The Future of Lakefield

Lakefield as a product is a lateral move for Intel. The company is taking some of its new and popular IP, and placing it into a novel form factor that has required a significant amount of R&D from a manufacturing and construction perspective. The goal of Lakefield was to meet particular customer requirements, which we understand to be around battery life, performance, and multi-screen support, and according to Intel, those goals have been met, and they will be producing future generations of Lakefield products.

In particular, Intel has produced this slide at a couple of conferences.

This slide essentially states that Lakefield product in the yellow box has two silicon die – one optimized for compute on Intel’s P1274 process (10+ nm) and the Foveros layer (the active interposer layer) on Intel’s 22FFL process.

The next product with heterogeneous manufacturing integration will be Intel’s big Xe-HPC product, Ponte Vecchio, which will use Intel’s P1276 process (7nm) as a compute die and Intel’s P1274 (10+) process as a base interposer layer.

Beyond this, Intel looks to continue with its multi-layered products by having the compute layer on the most advanced process node, with the interposer layer one generation behind, on a ‘Foveros’ optimized variant.

So the first generation Lakefield is essentially a product that combines P1274 and 22FFL, and a future product is likely to be built on P1276 on the compute layer and P1274 for the interposer layer. Keeping this sort of cadence makes a lot of sense. However, Intel is going to have to learn from Lakefield in a number of ways, especially as we look at ways in which the heterogeneous layering concept can expand. I’ve split this into several areas that I feel is critical to where layered processors can really make a difference.

Growing a Stacked Die to Higher TDP and Core Count

I’ve combined these two points because they essentially go together. Implementing two simple silicon die together in a small form factor product, while is interesting on the power side of the equation, doesn’t probe the question of scaling the product up. It’s easy enough to scale the product out by adding in some form of connectivity to the stack and then connecting them together (which is what’s happening in Ponte Vecchio), but at some point the stack has to move to a higher level of power consumption if it wants to move upwards in power.

This means that thermals become a bigger issue if it wasn’t already. If we take the current Lakefield design, with one compute die over an active interposer, with the right routing then moving to a physically larger floorplan and a higher power shouldn’t be too much of an issue – if anything, making the base die larger should help spread a lot of that IO about, making the interposer a functionally less active interposer. Or Intel will implement the next generation of its die-to-die stacking technology, where the top dies can be larger than the base dies, in a cantilevered fashion.

The bigger deal with the thermals is going to be on the top, with the stacked PoP memory. We go more into the memory communications aspect in a bit, but ideally that memory needs to be on the side so the compute die can have access to a proper heatspreader. The only reason it is stacked in Lakefield is because of the size constraints and attempting to get everything into that small form factor. For anything larger, there needs to be a memory controller that looks outside the chip, which is kind of what we’re expecting from Ponte Vecchio with HBM. A desktop-class product would likely be in the middle.

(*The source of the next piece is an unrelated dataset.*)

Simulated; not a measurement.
{"formula": "YBiNi2O6", "space_group": "R3", "property": "lattice thermal conductivity", "of": {"temperature_K": 600}, "method": {"name": "the phonons' Boltzmann equation with three-phonon, four-phonon and isotope scattering but none by spins, and wave-like tunnelling between branches, on forces from r²SCAN+U", "program": "The DFT code, phono3py 4.13 and FourPhonon 1.3, with our own scripts for the force constants", "known_error": "In our test of r²SCAN near 300 K on 44 crystals that are bonded in three dimensions, it lay typically 13% above single crystals' measured values and 50% above polycrystals', and one in ten was off by a factor of 2. None of those was a metal or a magnet, or held hydrogen."}, "notes": ["The crystal is taken as perfectly ordered, and any mixing of its elements on one kind of site, as in a solid solution, would usually lower the conductivity, and greatly if their masses differ widely.", "The conductivity is a mean over directions, for the perfect lattice as it is at 0 K, whether or not that survives to this temperature.", "The force constants were fitted to the forces in 142 randomly displaced supercells, with Born charges found by perturbation theory with PBEsol+U, on the crystal as relaxed in that, with a U of 6.2 eV on Ni.", "The forces are those of the ferrimagnetic state that was calculated, at 0 K. Heat that the spins carry is left out, and so is their scattering of phonons. That scattering would lower the lattice's part, above all where the spins are disordered. In our test at 300 K, MnF₂, MnO and MnTe, and NiO and Fe₂O₃ with a U, came out at 0.7 to 1.4 times their measured conductivities, but Cr₂O₃ at 3.4 times.", "The strongest bonds set the cubic forces' share, which says little of a loosely held atom.", "The carriers' medians are weighted by the heat that each mode carries, and that of the free path needn't be the product of the other two. These medians follow whichever modes still carry the heat, so more scattering can raise them.", "Branches are counted from the lowest at each wavevector.", "The phonons' mesh has 1,089 wavevectors, and a listed mode's share of the heat is that of all its equivalent wavevectors together. The modes nearest Γ also stand for the longer waves that the mesh misses, so their shares, and those of the lowest frequencies, depend on the mesh.", "Tunnelling between branches is in the conductivity, and is left out of the shares of the heat and of the medians.", "An element's sites are numbered in the order in which the structure lists them.", "The heat capacity and the diffusivity too are the vibrations' alone.", "Wavevectors q are in the reciprocal axes of the conventional cell.", "The vibrations are calculated without spin–orbit coupling, which can shift them with such heavy atoms.", "The remaining notes are on the crystal's structure and ground state.", "In our tests on oxides of divalent Mn or Ni, the gap in r²SCAN with a U was mostly too narrow, by up to 1.8 eV.", "r²SCAN+U can choose the wrong magnetic order, or give one to a crystal that really has none."], "values": {"conductivity_W_per_m_K": 3.9, "conductivity_by_axis_W_per_m_K": {"a": 3.9, "b": 3.9, "c": 3.9}, "isotopically_pure_conductivity_W_per_m_K": 3.9, "conductivity_in_100_nm_grains_W_per_m_K": 2.8, "frequency_below_which_heat_is_carried_in_100_nm_grains_cm-1": {"50%": 67, "90%": 147}, "percent_of_heat_by_the_lowest_three_branches_in_100_nm_grains": 86, "lattice_thermal_diffusivity_mm2_per_s": 1.2, "isochoric_heat_capacity_MJ_per_m3_K": 3.26, "heat_carriers": {"median_free_path_nm": 30, "median_speed_km_per_s": 2.9, "median_lifetime_ps": 9.1, "percent_of_heat_capacity_that_carries_half_the_heat": 0.49}, "frequency_below_which_heat_is_carried_cm-1": {"50%": 56, "90%": 114}, "percent_of_heat_by_frequency_cm-1": {"0 to 20": 5, "20 to 40": 28, "40 to 60": 22, "60 to 80": 20, "80 to 100": 11, "100 to 120": 4, "120 to 140": 2, "140 to 160": 2, "160 to 180": 0, "180 to 200": 1, "over 200": 4}, "percent_of_heat_by_branch": {"1": 32, "2": 28, "3": 30, "4": 1, "5": 2, "6": 1, "7 to 30": 5}, "modes_that_carry_the_most_heat": [{"branch": 3, "at": "q = (1/11, 0, 0)", "equivalent_wavevectors": 6, "frequency_cm-1": 39, "speed_km_per_s": 5.9, "lifetime_ps": 26, "percent_of_heat": 7.6}, {"branch": 1, "at": "q = (1/11, 0, 0)", "equivalent_wavevectors": 6, "frequency_cm-1": 19, "speed_km_per_s": 2.9, "lifetime_ps": 62, "percent_of_heat": 4.5}, {"branch": 2, "at": "q = (1/11, 0, 0)", "equivalent_wavevectors": 6, "frequency_cm-1": 22, "speed_km_per_s": 3.3, "lifetime_ps": 37, "percent_of_heat": 3.5}, {"branch": 1, "at": "q = (1/11, 0, 1/3)", "equivalent_wavevectors": 6, "frequency_cm-1": 29, "speed_km_per_s": 2.8, "lifetime_ps": 45, "percent_of_heat": 3.1}, {"branch": 3, "at": "q = (1/11, 0, 1/3)", "equivalent_wavevectors": 6, "frequency_cm-1": 56, "speed_km_per_s": 5.3, "lifetime_ps": 12, "percent_of_heat": 2.9}, {"branch": 1, "at": "q = (0, 1/11, 1/3)", "equivalent_wavevectors": 6, "frequency_cm-1": 29, "speed_km_per_s": 2.8, "lifetime_ps": 38, "percent_of_heat": 2.7}, {"branch": 2, "at": "q = (0, 1/11, 1/3)", "equivalent_wavevectors": 6, "frequency_cm-1": 31, "speed_km_per_s": 3.1, "lifetime_ps": 31, "percent_of_heat": 2.7}, {"branch": 3, "at": "q = (0, 0, 1/3)", "equivalent_wavevectors": 2, "frequency_cm-1": 40, "speed_km_per_s": 5.0, "lifetime_ps": 26, "percent_of_heat": 2.6}], "heat_capacity_weighted_anharmonic_linewidth_percent_of_frequency": 3.9, "cubic_forces_at_classical_thermal_displacements_percent_of_harmonic": 22, "four_phonon_percent_of_heat_carrying_phonons_scattering": 6, "tunnelling_percent_of_conductivity": 10}, "structure": {"cell": {"a": 5.374, "c": 14.348}, "sites": [["Y", "3a", 0, 0, 0], ["Bi", "3a", 0, 0, 0.4895], ["Ni", "3a", 0, 0, 0.2853], ["Ni", "3a", 0, 0, 0.7881], ["O", "9b", 0.0151, 0.3148, 0.8824], ["O", "9b", 0.0247, 0.6285, 0.0532]], "relaxed_in": "r²SCAN+U (U = 2.4 eV on Ni)", "starting_structure": "a calculated one from the Alexandria database"}, "ground_state": {"method": "r²SCAN+U", "program": "dft", "energy_above_hull_meV_per_atom": 28, "magnetic_order": "ferrimagnetic"}, "notes_on_the_results": {"notes": ["The conductivity would be 5% higher without four-phonon scattering, and unchanged in the relaxation-time approximation.", "Our own correction for the longest sound waves, which phono3py's mesh samples poorly, gives 13% of the conductivity.", "The grains' walls are taken to scatter every phonon. The conductivity in grains includes 0.39 W/(m K) of tunnelling, which was calculated again with the walls' scattering added to the modes' widths.", "Tunnelling isn't calculated again for the mean values without four-phonon scattering and with one isotope of each element, but is held at 0.39 W/(m K).", "By the fitted force constants, the lowest optical mode at Γ is 151 cm⁻¹, moving the atoms mostly along c, with 34% of its kinetic energy on Y, 33% on Ni (26% on Ni2) and 30% on Bi; and the lowest mode of the waves that double the cell, at q = (1/2, 0, 1/2), is 84 cm⁻¹, with 45% of its kinetic energy on Bi, 23% on O (15% on O2), 17% on Ni and 15% on Y. A mode can be low because its atoms are heavy, so these shares needn't show which atom is held most loosely.", "A separate calculation of its harmonic spectrum, by frozen waves, found no imaginary mode at its own wavevectors.", "The remaining notes are on the crystal's structure and ground state.", "Its opposed Ni moments are equal, as in an antiferromagnet, and it counts as ferrimagnetic only because no symmetry relates their sites."]}, "run_times": {"this_property": ["Drawing of randomly displaced supercells: 2 s on 4 vCPUs (AMD EPYC).", "r²SCAN+U single point, 146 runs (spin-polarised): from 9 s (30 atoms, 18 k-points) to 34 s (50 atoms, 20 k-points) on 16 vCPUs (AMD EPYC), summing to 47 min.", "PBEsol+U single point, 2 runs (10 atoms, spin-polarised): 9 s (98 k-points) and 22 s (7×7×7 k-mesh) on 4 vCPUs (AMD EPYC).", "PBEsol+U relaxation (10 atoms, 98 k-points, spin-polarised, 6 steps): 18 s on 4 vCPUs (AMD EPYC).", "PBEsol+U single point with band energies (10 atoms, 7×7×7 k-mesh, bands at 92 k-points, spin-polarised): 13 s on 16 vCPUs (AMD EPYC).", "PBEsol+U single point with band energies, 2 runs (10 atoms, 7×7×7 k-mesh, spin-polarised): 26 s (bands at 18 k-points) and 26 s (bands at 15 k-points) on 4 vCPUs (AMD EPYC).", "PBEsol+U DFPT permittivity and Born charges with their ground state (10 atoms, 6×6×6 k-mesh, further k-points of its own for the field's response, spin-polarised): 40 s on 16 vCPUs (AMD EPYC).", "phono3py and FourPhonon, phonon Boltzmann transport with three-phonon scattering and randomly sampled four-phonon processes, after a fit of force constants to given forces (10 atoms, 1,089 three-phonon q-points): 4.6 min on 16 vCPUs (AMD EPYC).", "Together these used 14 vCPU-hours."]}}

Growing a Stacked Die to More Stacks

The other angle for a stacked silicon product is to put more stacks in place. This again brings about the question on cooling between the stacks, depending on what is actually there. Lakefield is only two stacks right now, with one high-powered stack and one low-powered stack. Intel would have to prove that it could manage multiple high-powered stacks in order to expand compute in the vertical dimension, but that brings about its own problems.

To start, with Lakefield, the main power to the top compute die is provided with TSVs going through the active interposer layer. For each compute die in a multi-die stack, there would have to be TSVs for each one in order to provide individual power. Unless the active interposer also acted as a PMIC, this could become difficult depending on what other TSVs or data paths need to be put in place between the layers.

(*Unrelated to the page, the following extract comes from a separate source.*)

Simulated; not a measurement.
{"formula": "TaCoGa", "space_group": "P-62m", "property": "Bader charges", "method": {"name": "r²SCAN, with Bader's analysis of the density", "program": "our DFT code", "known_error": "In our tests on over 100 crystals, our DFT code's and VASP's mean charges of an element differed by 0.01 e in the median, and by about 0.3 e at most, in perchlorates, where our DFT code's match a calculation with all the electrons."}, "notes": ["Sites are numbered by element in the order of the structure's list, and are given only where an element's atoms differ by 0.05 e or more.", "A Bader charge is not an oxidation state: in a salt it's usually smaller, and in an alloy it also counts how the atoms share the space.", "Our own script averages the atoms' charges, and gives any maximum of the density on a bond between two like atoms of a non-metal or metalloid to those atoms.", "Electrons between the atoms, as in an electride, count as an atom's unless the density has a maximum there.", "The values leave out spin–orbit coupling.", "The remaining notes are on the crystal's structure and ground state.", "r²SCAN puts the magnetic metals Cr, Fe and Co too low in energy beside many of their compounds, so one that has been made can seem unstable, most of all where that element is among its competing phases.", "r²SCAN can give a metal moments that are too large, or that the real one lacks, and can choose the wrong order."], "values": {"mean_charges_e": {"Ta": 1.09, "Co": -0.88, "Ga": -0.2}, "charges_of_unlike_sites_e": {"Co1": -0.73, "Co2": -0.96}, "mean_basin_volumes_Å3": {"Ta": 14.4, "Co": 13.8, "Ga": 13.8}}, "structure": {"cell": {"a": 6.917, "c": 3.039}, "sites": [["Ta", "3f", 0.3852, 0, 0], ["Co", "1a", 0, 0, 0], ["Co", "2d", "1/3", "2/3", 0.5], ["Ga", "3g", 0.724, 0, 0.5]], "relaxed_in": "r²SCAN", "starting_structure": "a calculated one from the Alexandria database"}, "ground_state": {"method": "r²SCAN", "program": "our DFT code", "energy_above_hull_meV_per_atom": 54, "magnetic_order": "ferromagnetic"}, "notes_on_the_results": {"notes": ["The remaining notes are on the crystal's structure and ground state.", "Spin–orbit coupling takes the ground state's density of states at the Fermi level from 0.07 to 0.10 per eV per atom."]}, "run_times": {"this_property": ["Our DFT code, r²SCAN single point with Bader charges (9 atoms, 784 k-points, spin-polarised): 2.8 min on 4 vCPUs (AMD EPYC)."]}}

Note, when we spoke with Intel’s Ramune Nagisetty at IEDM last year, when asked if Intel would ever discuss if a stacked product would use ‘dummy’ layers to help in cooling, we were told that this would unlikely be mentioned, focusing only on the layers that actually do any work. But ultimately there could be cause for dummy layers to aid in cooling, such that they can provide mass and distance between thermal hotspots between compute dies involved. As the number of layers increases, however, something like Lakefield would have to move the PoP memory off the top, as already mentioned.

Memory Communications

One element to the Lakefield design we haven’t really covered here is how the memory communicates. In the current Lakefield design, the compute cores and the memory controllers are located on the compute die. In order for a portion of main memory to be read into the compute die, the communication has to travel down through the active interposer, go into the package, and then loop back up to the stacked memory.

In the following diagram, on the left, we have (1) going from Compute Die to DRAM, and (2) DRAM back to Compute Die.

This path is a lot longer than simply going from the compute die straight up into the memory, which would be theoretical on the right hand side if the two were bonded and had appropriate pathways.

If a future Lakefield product wants to continue down the memory-on-top route, one optimization could be to bond that top memory die in a Foveros-like fashion. One could argue that it means Intel would have to bond the memory on at the manufacturing stage, but this already happens with the current generation of Lakefield designs. The only downside would be getting the bonding pads on the top of the compute die and the bottom of the memory die to line up, and then manage the communications from there. The power for the memory would have to also come through on TSVs.

But if we’re bonding the memory into the stack, then technically it could go at any layer – there are likely benefits to keeping the compute die/dies on top. This could lead to multiple layers of memory as needed.

Power Management

With the current Lakefield design, both the compute die and the active interposer die have their own power management IC (PMICs) in order to help deliver power. Based on Intel’s own diagrams, these PMIC designs take up more physical PCB space than Lakefield itself.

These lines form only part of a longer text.